Veni, vidi, vici. It’s one of the most poached little dictums floating around from history. Most know it originated with Julius Caesar when he vanquished his rivals to become sole leader of Rome. The phrase means “I came I saw, I conquered.” This saying has been adulterated many times over. Victor Hugo: “I came, I saw, I lived”. The Ghostbusters movie: “We came, we saw, we kicked a*”. Hillary Clinton remarking on Quadaffi’s death: “We came, we saw, he died”. You get the drift. It all comes down to what moves you.
Julius Caesar got his earthly kingdom - that’s why we know who he is. There were rumblings about what kind of man he was early on in his career. According to Plutarch, he was once captured by Cilician pirates and held for the ransom of twenty talents of silver. Caesar scoffed at this amount and demanded that his captors increase the sum to fifty. When he told them he would live to see them all crucified, they laughed at his brashness. Later on, he held true to his vow, tracked them down and executed the entire crew. The only concession he made to mercy, was to slit the pirates’ throats to shorten their suffering. You get the idea that Julius Caesar was a man who meant business. He would go to great lengths to establish his throne on earth.
Veni, vedi, vici. I came, I saw I conquered. If there were a Christian version of that, it might simply be, Veni, vidi. I came, I saw. It’s the role of witness. No suffix to that syllogism, maybe because it defies logic.
Christianity might be the one religion where the notion of payback in this life is sparse. Virtue is its own reward. Saint Paul himself said in the fifteenth chapter of First Corinthians, “ If in this life we only have hope in Christ, we of all men are most to be pitied.”
Jesus understood that it was never about an earthly kingdom, but a clash between kingdoms… good and evil coming into sharp contrast. It’s why he told the Pharisees, render unto Caesar that which is Caesar’s. Leave off those earthly conquests. If you are looking for a reward, it will not be realized in the world as we know it. And so in Christianity, we are left waiting without the appearance of resolution. The now and the not yet kingdom. The Christian version, Veni, vidi stands as an open question facing eternity. I came and I saw. A pregnant pause whispered into the void.
It could be that what you witnessed was sufficient. One sight I came across in the Church of the Holy Sepulchre in Jerusalem, affected me greatly. You turn the corner in an antechamber and suddenly come face to face with a wall of crosses as far as the eye can see. I asked someone what they were all about, and was told that the marks were carved as a sign of hope by the many pilgrims in the course of history who added their witness to that stone face.

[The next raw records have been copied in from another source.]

Relaxed structures: MgCd4S5

Biaxial strain was applied to MgCd4S5 in the (11-20) plane. Positive strain is tensile. Indices refer to the conventional cell of the ordered crystal (R3m). On the cubic axes of the simpler crystal in which Mg and Cd aren't told apart, (11-20) is of the type {110}. The atoms and the rest of the lattice relaxed, so that the only stress is the imposed one.

MgCd4S5 (R3m), relaxed in vdW-DF2 (VASP):
{"group": "R3m", "cell": {"a": 4.243, "c": 52.084}, "sites": [["Cd", "3a", 0, 0, 0.2001], ["Cd", "3a", 0, 0, 0.3971], ["Cd", "3a", 0, 0, 0.6013], ["Cd", "3a", 0, 0, 0.7987], ["Mg", "3a", 0, 0, 0.9999], ["S", "3a", 0, 0, 0.1496], ["S", "3a", 0, 0, 0.3466], ["S", "3a", 0, 0, 0.551], ["S", "3a", 0, 0, 0.7483], ["S", "3a", 0, 0, 0.9524]]}

MgCd4S5 (R3m), relaxed in PBE0 (our DFT code):
{"group": "R3m", "cell": {"a": 4.129, "c": 50.535}, "sites": [["Cd", "3a", 0, 0, 0.201], ["Cd", "3a", 0, 0, 0.3992], ["Cd", "3a", 0, 0, 0.6021], ["Cd", "3a", 0, 0, 0.8001], ["Mg", "3a", 0, 0, 0.0002], ["S", "3a", 0, 0, 0.0486], ["S", "3a", 0, 0, 0.2514], ["S", "3a", 0, 0, 0.4495], ["S", "3a", 0, 0, 0.6525], ["S", "3a", 0, 0, 0.8505]]}

MgCd4S5 (R3m), -1.2% biaxial strain in the (11-20) plane, relaxed in HSE06 (our DFT code):
{"group": "Cm", "cell": {"a": 7.071, "b": 4.18, "c": 16.821, "beta": 98.05}, "sites": [["Cd", "2a", 0.0986, 0.5, 0.8031], ["Cd", "2a", 0.1979, 0, 0.6003], ["Cd", "2a", 0.2974, 0.5, 0.3975], ["Cd", "2a", 0.3968, 0, 0.1941], ["Mg", "2a", 0.4991, 0.5, 0], ["S", "2a", 0.0518, 0.5, 0.651], ["S", "2a", 0.1512, 0, 0.4482], ["S", "2a", 0.2507, 0.5, 0.2453], ["S", "2a", 0.3491, 0, 0.0417], ["S", "2a", 0.4525, 0.5, 0.8539]]}

MgCd4S5 (R3m), -1.2% biaxial strain in the (11-20) plane, relaxed in PBEsol (our DFT code):
{"group": "Cm", "cell": {"a": 7.011, "b": 4.148, "c": 16.656, "beta": 98.07}, "sites": [["Cd", "2a", 0.0985, 0.5, 0.8025], ["Cd", "2a", 0.1979, 0, 0.6003], ["Cd", "2a", 0.2973, 0.5, 0.3978], ["Cd", "2a", 0.3967, 0, 0.1947], ["Mg", "2a", 0.4989, 0.5, 0.0003], ["S", "2a", 0.0518, 0.5, 0.6505], ["S", "2a", 0.1513, 0, 0.448], ["S", "2a", 0.2508, 0.5, 0.2456], ["S", "2a", 0.3494, 0, 0.0423], ["S", "2a", 0.4525, 0.5, 0.853]]}

MgCd4S5 (R3m), -1.2% biaxial strain in the (11-20) plane, relaxed in r2SCAN (our DFT code):
{"group": "Cm", "cell": {"a": 7.062, "b": 4.177, "c": 16.808, "beta": 98.05}, "sites": [["Cd", "2a", 0.0982, 0.5, 0.8029], ["Cd", "2a", 0.1977, 0, 0.6003], ["Cd", "2a", 0.2972, 0.5, 0.3975], ["Cd", "2a", 0.3968, 0, 0.1941], ["Mg", "2a", 0.4992, 0.5, 0.0001], ["S", "2a", 0.0518, 0.5, 0.6509], ["S", "2a", 0.1513, 0, 0.4482], ["S", "2a", 0.251, 0.5, 0.2454], ["S", "2a", 0.3493, 0, 0.0416], ["S", "2a", 0.4524, 0.5, 0.854]]}

MgCd4S5 (R3m), -1.2% biaxial strain in the (11-20) plane, relaxed in PBE0 (our DFT code):
{"group": "Cm", "cell": {"a": 7.065, "b": 4.178, "c": 16.809, "beta": 98.05}, "sites": [["Cd", "2a", 0.0985, 0.5, 0.803], ["Cd", "2a", 0.198, 0, 0.6003], ["Cd", "2a", 0.2974, 0.5, 0.3975], ["Cd", "2a", 0.3967, 0, 0.1941], ["Mg", "2a", 0.4992, 0.5, 0], ["S", "2a", 0.0518, 0.5, 0.651], ["S", "2a", 0.1512, 0, 0.4481], ["S", "2a", 0.2507, 0.5, 0.2453], ["S", "2a", 0.3492, 0, 0.0418], ["S", "2a", 0.4524, 0.5, 0.8539]]}

MgCd4S5 (R3m), -2.4% biaxial strain in the (11-20) plane, relaxed in HSE06 (our DFT code):
{"group": "Cm", "cell": {"a": 6.985, "b": 4.231, "c": 16.617, "beta": 98.05}, "sites": [["Cd", "2a", 0.0958, 0.5, 0.8038], ["Cd", "2a", 0.1957, 0, 0.601], ["Cd", "2a", 0.2956, 0.5, 0.398], ["Cd", "2a", 0.3957, 0, 0.1945], ["Mg", "2a", 0.4984, 0.5, 0.0006], ["S", "2a", 0.0532, 0.5, 0.6505], ["S", "2a", 0.1531, 0, 0.4476], ["S", "2a", 0.2532, 0.5, 0.2447], ["S", "2a", 0.3511, 0, 0.0409], ["S", "2a", 0.4533, 0.5, 0.8535]]}

MgCd4S5 (R3m), -2.4% biaxial strain in the (11-20) plane, relaxed in PBEsol (our DFT code):
{"group": "Cm", "cell": {"a": 6.926, "b": 4.201, "c": 16.454, "beta": 98.07}, "sites": [["Cd", "2a", 0.0957, 0.5, 0.8034], ["Cd", "2a", 0.1955, 0, 0.601], ["Cd", "2a", 0.2953, 0.5, 0.3984], ["Cd", "2a", 0.3955, 0, 0.1951], ["Mg", "2a", 0.4981, 0.5, 0.0009], ["S", "2a", 0.0533, 0.5, 0.65], ["S", "2a", 0.1532, 0, 0.4475], ["S", "2a", 0.2534, 0.5, 0.2449], ["S", "2a", 0.3516, 0, 0.0414], ["S", "2a", 0.4535, 0.5, 0.8525]]}

MgCd4S5 (R3m), -2.4% biaxial strain in the (11-20) plane, relaxed in r2SCAN (our DFT code):
{"group": "Cm", "cell": {"a": 6.976, "b": 4.231, "c": 16.604, "beta": 98.05}, "sites": [["Cd", "2a", 0.0948, 0.5, 0.8037], ["Cd", "2a", 0.1954, 0, 0.601], ["Cd", "2a", 0.2953, 0.5, 0.3981], ["Cd", "2a", 0.3958, 0, 0.1946], ["Mg", "2a", 0.4987, 0.5, 0.0007], ["S", "2a", 0.0533, 0.5, 0.6504], ["S", "2a", 0.1533, 0, 0.4476], ["S", "2a", 0.2538, 0.5, 0.2447], ["S", "2a", 0.3517, 0, 0.0408], ["S", "2a", 0.453, 0.5, 0.8535]]}

MgCd4S5 (R3m), -2.4% biaxial strain in the (11-20) plane, relaxed in PBE0 (our DFT code):
{"group": "Cm", "cell": {"a": 6.98, "b": 4.229, "c": 16.605, "beta": 98.05}, "sites": [["Cd", "2a", 0.0957, 0.5, 0.8038], ["Cd", "2a", 0.1957, 0, 0.601], ["Cd", "2a", 0.2956, 0.5, 0.398], ["Cd", "2a", 0.3956, 0, 0.1945], ["Mg", "2a", 0.4983, 0.5, 0.0006], ["S", "2a", 0.0532, 0.5, 0.6505], ["S", "2a", 0.1531, 0, 0.4476], ["S", "2a", 0.2532, 0.5, 0.2447], ["S", "2a", 0.3512, 0, 0.0409], ["S", "2a", 0.4533, 0.5, 0.8534]]}

MgCd4S5 (R3m), -3.6% biaxial strain in the (11-20) plane, relaxed in HSE06 (our DFT code):
{"group": "Cm", "cell": {"a": 6.899, "b": 4.284, "c": 16.412, "beta": 98.05}, "sites": [["Cd", "2a", 0.0924, 0.5, 0.8046], ["Cd", "2a", 0.1932, 0, 0.6017], ["Cd", "2a", 0.2937, 0.5, 0.3986], ["Cd", "2a", 0.3949, 0, 0.1949], ["Mg", "2a", 0.4975, 0.5, 0.0012], ["S", "2a", 0.0546, 0.5, 0.65], ["S", "2a", 0.1552, 0, 0.447], ["S", "2a", 0.2562, 0.5, 0.244], ["S", "2a", 0.3534, 0, 0.04], ["S", "2a", 0.4539, 0.5, 0.853]]}

MgCd4S5 (R3m), -3.6% biaxial strain in the (11-20) plane, relaxed in PBEsol (our DFT code):
{"group": "Cm", "cell": {"a": 6.841, "b": 4.256, "c": 16.252, "beta": 98.07}, "sites": [["Cd", "2a", 0.0922, 0.5, 0.8042], ["Cd", "2a", 0.193, 0, 0.6017], ["Cd", "2a", 0.2936, 0.5, 0.399], ["Cd", "2a", 0.3946, 0, 0.1955], ["Mg", "2a", 0.4966, 0.5, 0.0016], ["S", "2a", 0.0549, 0.5, 0.6495], ["S", "2a", 0.1556, 0, 0.4468], ["S", "2a", 0.2566, 0.5, 0.2442], ["S", "2a", 0.3536, 0, 0.0404], ["S", "2a", 0.4543, 0.5, 0.8521]]}

MgCd4S5 (R3m), -3.6% biaxial strain in the (11-20) plane, relaxed in r2SCAN (our DFT code):
{"group": "Cm", "cell": {"a": 6.89, "b": 4.287, "c": 16.4, "beta": 98.05}, "sites": [["Cd", "2a", 0.0908, 0.5, 0.8045], ["Cd", "2a", 0.1926, 0, 0.6017], ["Cd", "2a", 0.2933, 0.5, 0.3988], ["Cd", "2a", 0.3951, 0, 0.1951], ["Mg", "2a", 0.498, 0.5, 0.0013], ["S", "2a", 0.0549, 0.5, 0.6498], ["S", "2a", 0.1556, 0, 0.4469], ["S", "2a", 0.2572, 0.5, 0.244], ["S", "2a", 0.3543, 0, 0.0399], ["S", "2a", 0.4532, 0.5, 0.8529]]}

MgCd4S5 (R3m), -3.6% biaxial strain in the (11-20) plane, relaxed in vdW-DF2 (VASP):
{"group": "Cm", "cell": {"a": 7.085, "b": 4.396, "c": 16.903, "beta": 98.03}, "sites": [["Cd", "2a", 0.091, 0.5, 0.8056], ["Cd", "2a", 0.193, 0, 0.6018], ["Cd", "2a", 0.2937, 0.5, 0.3978], ["Cd", "2a", 0.3957, 0, 0.1929], ["Mg", "2a", 0.4993, 0.5, 0.0012], ["S", "2a", 0.0544, 0.5, 0.6513], ["S", "2a", 0.1552, 0, 0.4473], ["S", "2a", 0.257, 0.5, 0.2433], ["S", "2a", 0.353, 0, 0.0378], ["S", "2a", 0.4527, 0.5, 0.8558]]}

MgCd4S5 (R3m), -3.6% biaxial strain in the (11-20) plane, relaxed in PBE0 (our DFT code):
{"group": "Cm", "cell": {"a": 6.894, "b": 4.282, "c": 16.4, "beta": 98.05}, "sites": [["Cd", "2a", 0.0923, 0.5, 0.8046], ["Cd", "2a", 0.1932, 0, 0.6017], ["Cd", "2a", 0.2937, 0.5, 0.3987], ["Cd", "2a", 0.3948, 0, 0.1949], ["Mg", "2a", 0.4975, 0.5, 0.0012], ["S", "2a", 0.0547, 0.5, 0.65], ["S", "2a", 0.1552, 0, 0.447], ["S", "2a", 0.2562, 0.5, 0.244], ["S", "2a", 0.3535, 0, 0.0401], ["S", "2a", 0.4539, 0.5, 0.8529]]}

MgCd4S5 (R3m), -3.6% biaxial strain in the (11-20) plane, other dimensions held, relaxed in HSE06 (our DFT code):
{"group": "Cm", "cell": {"a": 6.899, "b": 4.132, "c": 16.412, "beta": 98.05}, "sites": [["Cd", "2a", 0.0959, 0.5, 0.804], ["Cd", "2a", 0.1962, 0, 0.6008], ["Cd", "2a", 0.2961, 0.5, 0.3976], ["Cd", "2a", 0.3963, 0, 0.1937], ["Mg", "2a", 0.4991, 0.5, 0.0009], ["S", "2a", 0.0527, 0.5, 0.6511], ["S", "2a", 0.1526, 0, 0.4478], ["S", "2a", 0.2529, 0.5, 0.2446], ["S", "2a", 0.3508, 0, 0.0404], ["S", "2a", 0.4525, 0.5, 0.8542]]}

MgCd4S5 (R3m), -3.6% biaxial strain in the (11-20) plane, other dimensions held, relaxed in PBEsol (our DFT code):
{"group": "Cm", "cell": {"a": 6.841, "b": 4.097, "c": 16.252, "beta": 98.07}, "sites": [["Cd", "2a", 0.0961, 0.5, 0.8036], ["Cd", "2a", 0.1963, 0, 0.6008], ["Cd", "2a", 0.2959, 0.5, 0.3979], ["Cd", "2a", 0.396, 0, 0.1941], ["Mg", "2a", 0.4989, 0.5, 0.0013], ["S", "2a", 0.0529, 0.5, 0.6506], ["S", "2a", 0.1525, 0, 0.4477], ["S", "2a", 0.2527, 0.5, 0.2448], ["S", "2a", 0.351, 0, 0.0407], ["S", "2a", 0.4527, 0.5, 0.8535]]}

MgCd4S5 (R3m), -3.6% biaxial strain in the (11-20) plane, other dimensions held, relaxed in r2SCAN (our DFT code):
{"group": "Cm", "cell": {"a": 6.89, "b": 4.127, "c": 16.4, "beta": 98.05}, "sites": [["Cd", "2a", 0.0951, 0.5, 0.8038], ["Cd", "2a", 0.1962, 0, 0.6008], ["Cd", "2a", 0.2958, 0.5, 0.3976], ["Cd", "2a", 0.3964, 0, 0.1937], ["Mg", "2a", 0.4995, 0.5, 0.001], ["S", "2a", 0.0529, 0.5, 0.651], ["S", "2a", 0.1526, 0, 0.4478], ["S", "2a", 0.2532, 0.5, 0.2447], ["S", "2a", 0.3513, 0, 0.0403], ["S", "2a", 0.452, 0.5, 0.8543]]}

MgCd4S5 (R3m), -3.6% biaxial strain in the (11-20) plane, other dimensions held, relaxed in PBE0 (our DFT code):
{"group": "Cm", "cell": {"a": 6.894, "b": 4.129, "c": 16.4, "beta": 98.05}, "sites": [["Cd", "2a", 0.0959, 0.5, 0.8039], ["Cd", "2a", 0.1962, 0, 0.6008], ["Cd", "2a", 0.2961, 0.5, 0.3976], ["Cd", "2a", 0.3963, 0, 0.1937], ["Mg", "2a", 0.4991, 0.5, 0.0009], ["S", "2a", 0.0527, 0.5, 0.651], ["S", "2a", 0.1526, 0, 0.4478], ["S", "2a", 0.2529, 0.5, 0.2446], ["S", "2a", 0.3508, 0, 0.0404], ["S", "2a", 0.4525, 0.5, 0.8542]]}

Pilgrimage in times past, was a dangerous and expensive thing. It was time consuming. You had to pick up your life and put it down again, sometimes literally walking across continents. Coming to the Holy Land to step on the same stones Jesus knew, to see the places where his words rang out and the Gospel was made known. The pilgrims who left their marks are long gone, and yet their cumulative hope stares me in the face. It is unavoidable. Arriving in this place, I stand shoulder to shoulder with all the saints who gazed at the meaning of life and then added their own mark in the shape of a cross.
Human ambition is a zero-sum game which requires winners and losers. Yet for every person who covets an earthly throne, sits a host of others who hold on for what is often missing in the world; goodness, wholeness, virtue and justice. The Bible refers to this new covenant as “a better hope” Hebrews 7:19. Christ himself assures those waiting for better things. “Blessed are they which hunger and thirst after righteousness, for they shall be filled.” Matthew 5:6.
That’s the point of God’s plan: it is situated in human history by the incarnation of Christ. It has a beginning and an end, and travels in a linear direction. Its reward is the ultimate triumph of perfect justice. When human ambition has long passed away, God’s intentions will reign forever, and will overwrite the need for other reasons. “Let justice roll down like a mighty river, and righteousness like a never-ending stream,” proclaimed the Prophet Amos. From Isaiah we get an idea of what this will look like; “The glory of the Lord will be revealed, and all flesh will see it together.” That will be us, scribing a wall of crosses across the sky.
I came, I saw, I witnessed. Standing with the saints in holy awe, on the weight of God’s promise.